I just found a program called Grand Perspective
that present your disk usage as an interactive mipmap (see pic on right). Helping web nerds save hard drive space isn't finding hidden heart defects or keeping planes in the air, but I was struck by how well this program demonstrates the power of intelligent data exploration tools. Here are the Tufte criteria
for information presentation:
Documentary · Comparative · Causal · Explanatory · Quantified · Multivariate · Exploratory · Skeptical
Each box is a file, and each top-level directory takes a continuous rectangular portion of the view. Scanning a 350GB disk with a /lot/ of tiny files (5+ million for just the far top left corner, the MLB gameday dataset) took < 5 minutes. You may highlight any box in a segment and navigate "down" to make that segment fill the screen, and may choose to color files by location, depth, name or extension (exploratory, multivariate).
The giant orange box in the top left was 15GB of pure junk -- apparently a CGI-script generating some page I was screenscraping went crazy and sent me 15GB of junk data, the same line repeated almost billions of times. I had /no/ idea it was sitting there. That dataset was supposed to be huge, so I had never drilled into the directory beyond my standard du -sc | sort -n
on the containing directory. The picture, however, showed at a glance what a table of numbers dramatically failed to do: that the directory consumed twice as much as it should. The simple metaphor
of diskspace=area and the whole-disk view
(explanatory, documentary) - highlighted something important I'd never noticed.
The giant cluster in the bottom right corner is a huge (~51GB) collection of video ephemera I only kinda cared about. I planned, someday, to sort them -- but for that effort and 51GB usage, it was clearly not worth it. By enforcing comparisons
, the data display made me reconsider the value vs. resource consumption of that project and make a more sound decision.
In all, I freed up almost 100GB and put a few bucks in his tip jar. Joe Bob says Check it out
. (Similar programs
exist for Linux (Baobab) and Windows (WinDirStat) too.)

**Work item:**
Use the post about Grand Perspective to answer these.
1. What does each box in the display stand for?
2. How large was the collection of video ephemera in the bottom right corner?
3. Which similar program is named for Windows?

**Material supplied:**

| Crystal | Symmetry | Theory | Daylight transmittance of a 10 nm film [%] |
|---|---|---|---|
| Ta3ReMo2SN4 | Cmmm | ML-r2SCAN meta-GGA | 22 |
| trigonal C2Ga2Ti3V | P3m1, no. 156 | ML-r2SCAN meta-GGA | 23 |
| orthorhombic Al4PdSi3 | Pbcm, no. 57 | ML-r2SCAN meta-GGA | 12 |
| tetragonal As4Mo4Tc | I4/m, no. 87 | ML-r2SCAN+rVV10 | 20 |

---

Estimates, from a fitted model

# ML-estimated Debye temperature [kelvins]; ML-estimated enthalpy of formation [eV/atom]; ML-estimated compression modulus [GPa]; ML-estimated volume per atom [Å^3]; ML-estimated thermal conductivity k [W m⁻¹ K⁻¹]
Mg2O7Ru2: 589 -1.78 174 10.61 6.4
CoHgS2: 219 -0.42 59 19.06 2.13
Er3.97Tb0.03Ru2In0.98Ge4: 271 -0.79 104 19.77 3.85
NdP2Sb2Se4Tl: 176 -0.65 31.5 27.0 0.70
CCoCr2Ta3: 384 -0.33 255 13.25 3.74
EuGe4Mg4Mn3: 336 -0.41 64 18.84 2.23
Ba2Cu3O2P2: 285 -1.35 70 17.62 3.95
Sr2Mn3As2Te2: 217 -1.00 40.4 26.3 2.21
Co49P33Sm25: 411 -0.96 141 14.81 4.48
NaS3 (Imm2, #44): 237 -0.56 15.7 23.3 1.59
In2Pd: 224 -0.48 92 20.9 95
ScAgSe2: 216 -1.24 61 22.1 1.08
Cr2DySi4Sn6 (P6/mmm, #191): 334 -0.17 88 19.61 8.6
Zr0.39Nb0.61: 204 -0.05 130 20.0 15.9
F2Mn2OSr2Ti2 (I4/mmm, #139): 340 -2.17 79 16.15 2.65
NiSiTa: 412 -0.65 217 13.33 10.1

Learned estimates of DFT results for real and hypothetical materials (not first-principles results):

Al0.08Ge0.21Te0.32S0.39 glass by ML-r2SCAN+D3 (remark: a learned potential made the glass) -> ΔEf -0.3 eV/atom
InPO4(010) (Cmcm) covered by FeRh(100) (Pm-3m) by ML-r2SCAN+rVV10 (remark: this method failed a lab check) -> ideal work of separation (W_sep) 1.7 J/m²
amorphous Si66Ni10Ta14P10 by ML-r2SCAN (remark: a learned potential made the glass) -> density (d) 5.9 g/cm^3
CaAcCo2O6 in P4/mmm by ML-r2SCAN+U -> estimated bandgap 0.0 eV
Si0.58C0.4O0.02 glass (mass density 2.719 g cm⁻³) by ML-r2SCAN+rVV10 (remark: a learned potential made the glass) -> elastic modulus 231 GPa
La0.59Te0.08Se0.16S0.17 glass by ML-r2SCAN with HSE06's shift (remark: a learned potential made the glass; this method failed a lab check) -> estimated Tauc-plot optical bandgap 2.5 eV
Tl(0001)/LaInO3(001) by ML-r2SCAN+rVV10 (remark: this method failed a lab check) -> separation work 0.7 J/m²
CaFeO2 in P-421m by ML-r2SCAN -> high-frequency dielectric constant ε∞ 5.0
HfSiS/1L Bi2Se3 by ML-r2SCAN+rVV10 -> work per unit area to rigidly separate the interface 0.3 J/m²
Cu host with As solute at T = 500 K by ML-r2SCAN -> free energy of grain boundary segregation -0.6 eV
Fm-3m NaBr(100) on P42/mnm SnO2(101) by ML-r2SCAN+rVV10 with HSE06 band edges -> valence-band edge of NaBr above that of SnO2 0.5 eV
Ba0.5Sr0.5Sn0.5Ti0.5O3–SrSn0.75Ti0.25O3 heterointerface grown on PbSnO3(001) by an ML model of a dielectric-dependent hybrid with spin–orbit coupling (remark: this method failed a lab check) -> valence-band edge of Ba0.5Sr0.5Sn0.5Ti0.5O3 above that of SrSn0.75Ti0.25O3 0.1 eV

**Solved problem:**
1. A file.
2. About 51GB.
3. WinDirStat.